The derivative $$T(f) = \frac{df}{dx}$$ is linear.
The integral $$T^+(f) = \int_0^x f(t)dt$$ is it pseudoinverse.
• The range of T is the set of all outputs T(v) (corresponds to column space).
The kernel of T is the set of all inputs for which T(v) = 0 (corresponds to nullspace).
• The product ST of two linear transformation is still linear: (ST)(v) = S(T(v)).

## 8.2 The Matrix of a Linear Transformation

• We know all T(v) if we know all $$T(v_1) \dots T(v_n)$$ for all input basis $$v_1 \dots v_n$$ (linearity).
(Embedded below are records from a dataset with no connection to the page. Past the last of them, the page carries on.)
At the hybrid DFT (HSE06) level, the (10-11) surface of Ti2SnO6 (P-31m) (12.4 Å film) shows a surface energy of 0.81 J/m2.

At the hybrid DFT (HSE06) level, the (10-10) surface plane of CaSb (P6_3/mmc) (12.3 Å slab) (remark: doubtful: the cells may differ in a second way, such as a distortion that only some of them made, so their differences needn't come from the stated change) shows a surface energy of 0.48 J/m2.

According to DFT-PBEsol, the (100) surface plane of Sc2MoGa5 (I4mm) (6.1 Å slab) has a surface energy of 1.46 J/m2.

According to DFT (r2SCAN), the (001) surface of RhPt8Al2 (C2/m) (11.8 Å film) has a surface energy of 1.89 J/m2.

According to DFT (r2SCAN), the (001) surface plane of Ti5Ru6As (Immm) (19.3 Å slab) has a surface energy of 2.84 J/m2.

At the MACE-MPA-0 (machine-learned potential) level, the (11-20) surface of ZrTi2VN4 (R-3m) (6.0 Å film) shows a surface energy of 2.09 J/m2.

At the DFT-PBEsol level, the (100) surface plane of La2Pd4P3 (I-4m2) (6.2 Å slab) shows a surface energy of 1.48 J/m2.

At the DFT-PBEsol level, the (110) surface plane of Ag2In3 (C2/m) (9.0 Å slab) shows a surface energy of 0.56 J/m2.

At the rMS-RPBEl level, the (110) surface plane of HgSb2 (I4_1/amd) (8.2 Å slab) (remark: doubtful: it includes the strain energy of another functional's geometry) shows a surface energy of 0.05 J/m2.

According to DFT (r2SCAN), the (11-20) surface plane of FrLuS2 (P6_3/mmc) (6.0 Å slab) has a surface energy of 0.61 J/m2.

According to DFT-PBEsol, the (010) surface plane of Ba2HgAsSb (P2_1/m) (7.1 Å slab) has a surface energy of 0.61 J/m2.

According to DFT-PBEsol, the (010) surface plane of HfPdSb (Pnma) (4.4 Å slab) has a surface energy of 1.08 J/m2.

At the DFT-PBEsol level, the (110) surface of Nb4VC5 (C2/m) (8.8 Å film) shows a surface energy of 3.40 J/m2.

According to DFT (r2SCAN), the (100) surface plane of La3Zn2Ga (Cmmm) (7.8 Å slab) has a surface energy of 0.84 J/m2.

According to HSE12s, the (100) surface plane of Mg3Si2 (P4_32_12) (7.8 Å slab) (remark: doubtful: it includes the strain energy of another functional's geometry) has a surface energy of 0.70 J/m2.

According to PET-OMat-S (machine-learned potential), the (100) surface plane of MoIr4Cu3Al4 (C2) (12.2 Å slab) has a surface energy of 2.03 J/m2.

According to DFT (LDA), the (100) surface of MnAgZn (P4/nmm) (4.2 Å film) (remark: doubtful: it includes the strain energy of another functional's geometry) has a surface energy of 2.45 J/m2.

At the HISS+SOC level, the (101) surface of Ba4SnP (P4/mmm) (13.7 Å film) (remark: doubtful: it includes the strain energy of another functional's geometry) shows a surface energy of 0.34 J/m2.

At the MEAM (force field) level, the (110) surface plane of FePt8 (I4/mmm) (11.7 Å slab) shows a surface energy of 2.28 J/m2.

At the hybrid DFT (HSE06) level, the (11-20) surface plane of SrRhAs (P6_3/mmc) (8.3 Å slab) (remark: doubtful: it includes the strain energy of another functional's geometry) shows a surface energy of 0.84 J/m2.

At the DFT-PBEsol level, the (110) surface plane of Sc5RhPd4 (P4/mmm) (9.2 Å slab) shows a surface energy of 1.39 J/m2.

According to hybrid DFT (HSE06), the (0001) surface plane of Nb2Mo3 (R-3m) (9.2 Å slab) (remark: doubtful: it includes the strain energy of another functional's geometry) has a surface energy of 3.62 J/m2.

At the DFT-PBEsol level, the (110) surface plane of Ti4RhPd (P4/mmm) (8.6 Å slab) shows a surface energy of 2.25 J/m2.

According to DFT-PBEsol, the (10-10) surface of ZrMoN2 (P31m) (15.1 Å film) has a surface energy of 3.25 J/m2.

At the r²SCAN+SOC level, the (010) surface plane of Zr2TiN (Immm) (8.1 Å slab) shows a surface energy of 1.92 J/m2.

At the DFT (r2SCAN) level, the (110) surface plane of Heusler TiFe2Al (6.1 Å slab) (remark: doubtful) shows a surface energy of 2.18 J/m2.

At the hybrid DFT (HSE06) level, the (100) surface plane of Ni5Sn (Cmmm) (7.3 Å slab) (remark: doubtful: it includes the strain energy of another functional's geometry) shows a surface energy of 1.52 J/m2.

According to SOGGA, the (110) surface plane of MnP-type iridium monosilicide (5.6 Å slab) (remark: doubtful: it includes the strain energy of another functional's geometry) has a surface energy of 2.56 J/m2.

According to DFT (LDA), the (101) surface of HfPd4Zn5 (P4/mmm) (12.1 Å film) (remark: doubtful: it includes the strain energy of another functional's geometry) has a surface energy of 2.19 J/m2.

At the PET-OMat-S (machine-learned potential) level, the (101) surface of MgPd5Ag4 (P4/mmm) (6.2 Å film) shows a surface energy of 1.27 J/m2.

According to PET-OMat-S (machine-learned potential), the (010) surface plane of YAlN2 (Pna2_1) (3.5 Å slab) has a surface energy of 1.21 J/m2.

According to MACE-MPA-0 (machine-learned potential), the (001) surface of IrBi2 (C2/m) (11.4 Å film) has a surface energy of 0.39 J/m2.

• When the input basis is in the columns of V, and the output basis is in the columns of W, the change of basis matrix ($$T(v)=v$$) is $$B=W^{-1}V$$
$$\left[\begin{matrix} v_1 & \cdots & v_n \end{matrix}\right] \left[\begin{matrix} c_1 \\ \vdots \\ c_n \end{matrix}\right] = \left[\begin{matrix} w_1 & \cdots & w_n \end{matrix}\right] \left[\begin{matrix} d_1 \\ \vdots \\ d_n \end{matrix}\right]$$
$$u = Vc = Wd\quad d = W^{-1}Vc$$
c and d are two presentation of u in two set of basis, the change of basis matrix change u from c to d.
• Column j of the “matrix of T” comes from applying T to the input basis vector $$v_j$$.
$$T(v_j) = \Sigma a_{ij} w_i$$ is the combination of output basis.
• If A and B represent T and S, and output basis for S is the input basis for T, then the matrix AB represents the transformation T(S(u)).
• The same T represented by different matrices when we choose different bases.
The best input-output bases choose are eigenvectors / singular vectors of A:
• eigenvectors:
If the input space equals the output space, and if there are n independent eigenvectors, choose those as the input and output basis, the matrix for T is $$B^{-1}AB = \Lambda$$ = eigenvalues (because $$T = ITI$$).
$$A_{\text{b’s to b’s}} = B_{\text{standard to b’s}}^{-1}A_{\text{standard}}B_{\text{b’s to standard}}$$ is similar to $$A_{\text{standard}}$$.
• singular vectors:
If the input space may be different from the output sapce, the SVD says that $$A = U\Sigma V^{-1}$$, use the v’s and u’s as the input and output basis, the matrix for T is $$B_{out}^{-1}AB_{in} = U^{-1}AV = \Sigma$$ = singular values (because $$T = ITI$$).
$$C = Q_1^{-1}AQ_2$$ is isometric to A if $$Q_1$$ and $$Q_2$$ are orthogonal.